Accounting for Horses, Cattle and Catfish

The Faegre & Benson law firm developed a significant practice of representing accounting firms that had been sued for accounting malpractice. For example, I represented four of what were known as The Big Five accounting firms: Arthur Anderson, Coopers & Lybrand (Coopers), Deloitte & Touche and KPMG Peat Marwick. Another partner had primary responsibility for the other Big Five firm–Arthur Young & Co.

One of the most interesting of these accountants liability cases was the Australian KPMG Peat Marwick firm’s battle with Sentry Insurance of Stevens Point, Wisconsin.[1]

The other accounting case I remember most vividly was for Coopers. It had been sued in the federal district court in Minnesota[2] for alleged securities law violations and common law fraud. The plaintiff was an Argentine company that had invested and lost $35 million in a Minnesota company (Interfund Corporation). Interfund’s main business was financing the purchase and sale of Arabian horses, but it also helped to finance a company in Missouri that was breeding cattle and operating a catfish farm. The plaintiff alleged that in making its investments it had relied upon Interfund’s audited financial statements that allegedly were materially overstated.

The plaintiff because of its large investment, however, had one of its own people on the Interfund board of directors and thus was privy to all of its financial information far beyond what was in the audited financial statements. As I recall, this was the primary undisputed issue of material fact that was the basis for Coopers’ successful motion for summary judgment that I brought after the conclusion of pre-trial discovery. There was no appeal.

This case required several trips to New York City to consult with Coopers’ in-house general counsel, to inspect the plaintiff’s documents and to depose its personnel.

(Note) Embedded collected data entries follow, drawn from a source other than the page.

First-principles data

Q: What does PBEsol give for an ultrathin sheet of Bi3Se4?
A: The density of states within about 0.2 eV of the Fermi level is 0.338 states/eV per atom.

Task: estimate the PBEsol result for VBC (P-6m2).
Answer: density of states within about 0.2 eV of the Fermi level 0.659 states/eV per atom and mean Fermi velocity 4.269 10⁵ m/s

Q: What does MS2 give for Ta (Im-3m)?
A: The density of states within about 0.2 eV of the Fermi level is 1.332 states/eV per atom and the mean Fermi velocity is 5.985 10⁵ m/s.

Q: What does r2SCAN give for NbAl2 (I4/mmm)?
A: The density of states within about 0.2 eV of the Fermi level is 0.618 states/eV per atom and the mean Fermi velocity is 5.058 10⁵ m/s.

DFT results

Within PBE0-D3(BJ), the gas-phase reaction SbH3 → SbH2 + H is found to have a bond dissociation enthalpy at 298 K of 269.1 kJ mol⁻¹ and a reaction entropy ΔSr (298 K, 1 bar) of 116 J/(mol K). Within ωB97M-V//PBE0-D3(BJ), the gas-phase reaction Cd(OH)2 → Cd(OH) + OH (remark: not checked against measurements) is found to have a bond dissociation enthalpy at 298 K of 344.8 kJ mol⁻¹, a free energy change ΔG for the reaction at 298 K, 1 bar of 302 kJ mol⁻¹, a free energy change ΔG for the reaction at 500 K, 1 bar of 273 kJ mol⁻¹ and a free energy change ΔG for the reaction at 700 K, 1 bar of 244 kJ mol⁻¹.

Calculated properties

[M06-SX] Li2CdSnBr6 (R3), +1.5% biaxial strain in the (10-10) plane, other dimensions held: calculated band gap = 3.60 eV
[HSEsol+SOC] YAgSn (No. 187): calculated band gap = 0.00 eV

First-principles data

Calculations on Ag₂MgBa₃ (space group P4/mmm) (lattice parameters set to Ca₃MgAg₂ values) with MS0 yield a density of states within about 0.2 eV of the Fermi energy of 0.919 states/eV per atom.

In my spare time, I attended concerts and Broadway shows.

New York Public Library
Rose Main Reading Room, New York Public Library

I also spent time on these trips in the famous New York City Public Library at Fifth Avenue and 42nd Street doing research about an ancestor, W.C. Brown, who was President of the New York Central Railroad in the early 20th century. [3]

Grand Central Terminal
Grand Central Terminal

Two blocks east of the Library on 42nd Street sits Grand Central Terminal that was built while Brown was the Railroad’s President.


[1]  See Post: Battling Australian and Wisconsin Courts (Aug. 12, 2011).

[2]  See Post: Minnesota’s Federal Court (June 28, 2011).

[3] See Post: Adventures of a History Detective (April 5, 2011).